Keywords: reinforcement learning, learning to plan, navigation
Abstract: Sparse rewards and long decision horizons make agent navigation tasks difficult to solve via reinforcement learning (RL) such as (deep) Q-learning. Previous work has shown that some of these tasks are efficiently solvable by value-based planning in a state space abstraction, which defines sub-goals for a policy in the original state space. However, value-based planning scales poorly with the number of state space dimensions. Consequently, the planning might not be able to consider all the state information, like other agents' behaviors. Combining the benefits of planning and learning values, we propose the Value Refinement Network (VRN), an architecture that locally refines a plan in a (simpler) state space abstraction, represented by a pre-computed value function, with respect to the full agent state.

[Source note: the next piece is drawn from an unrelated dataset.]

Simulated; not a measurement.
{"formula": "CuNi5Te8", "space_group": "F-43m", "property": "plasma frequency and Fermi velocity", "method": {"name": "r²SCAN", "program": "The DFT code and BoltzTraP2 26.3.1", "known_error": "In our tests on 28 metals, its plasma frequencies missed the measured ones by 13% in the median and were mostly too high, most of all in the magnets Fe and FeSn, at 1.7 and 2.6 times the measured."}, "notes": ["BoltzTraP2 interpolated the bands from 72 irreducible k-points. The sums over the Fermi surface are at 300 K, without spin–orbit coupling. The plasma frequency is Drude's, unscreened. All electrons are taken to have one mean free path λ, which isn't calculated. Correlations that make electrons heavier are left out."], "values": {"plasma_frequency_eV": 3.43, "rms_fermi_velocity_1e5_m_per_s": 4.17, "resistivity_times_mean_free_path_1e-16_ohm_m2": 19.8}, "structure": {"cell": {"a": 10.732}, "sites": [["Cu", "4a", 0, 0, 0], ["Ni", "4c", 0.25, 0.25, 0.25], ["Ni", "16e", 0.625, 0.625, 0.625], ["Te", "16e", 0.3836, 0.3836, 0.3836], ["Te", "16e", 0.8644, 0.8644, 0.8644]], "relaxed_in": "r²SCAN", "starting_structure": "a calculated one from the Alexandria database"}, "ground_state": {"method": "r²SCAN", "program": "dft", "energy_above_hull_meV_per_atom": 6, "magnetic_order": "none"}, "notes_on_the_results": {"notes": ["On their own k-mesh, these sums have 0.57 states per eV and atom at the Fermi level."]}, "run_times": {"this_property": ["r²SCAN single point with band energies, 2 runs (14 atoms, 6×6×6 k-mesh): 30 s (bands at 16 k-points) and 44 s (bands at 35 k-points) on 4 vCPUs (AMD EPYC).", "r²SCAN single point with band energies, 3 runs (14 atoms, 6×6×6 k-mesh): from 18 s (bands at 72 k-points) to 65 s (bands at 320 k-points) on 16 vCPUs (AMD EPYC), summing to 2.5 min.", "BoltzTraP2, band interpolation and Boltzmann transport, 3 runs (14 atoms, 8 bands): from 5 s (16 irreducible k-points) to 5 s (72 irreducible k-points) on 4 vCPUs (AMD EPYC), summing to 15 s.", "Together these used 45 vCPU-minutes."]}}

Training the VRN via RL, it can learn how to correct this initial plan effectively to solve tasks that otherwise would require a prohibitively large abstraction. Evaluating on several simulated agent navigation tasks, we demonstrate the benefits of our VRN: We show that it can successfully refine shortest path plans to match the performance of value iteration in a more complex state space. Furthermore, in vehicle parking tasks where considering all relevant state space dimensions in planning is infeasible, the VRN still enables high task completion rates.
One-sentence Summary: The Value Refinement Network (VRN) is an architecture that refines a simple plan locally with respect to the full agent state.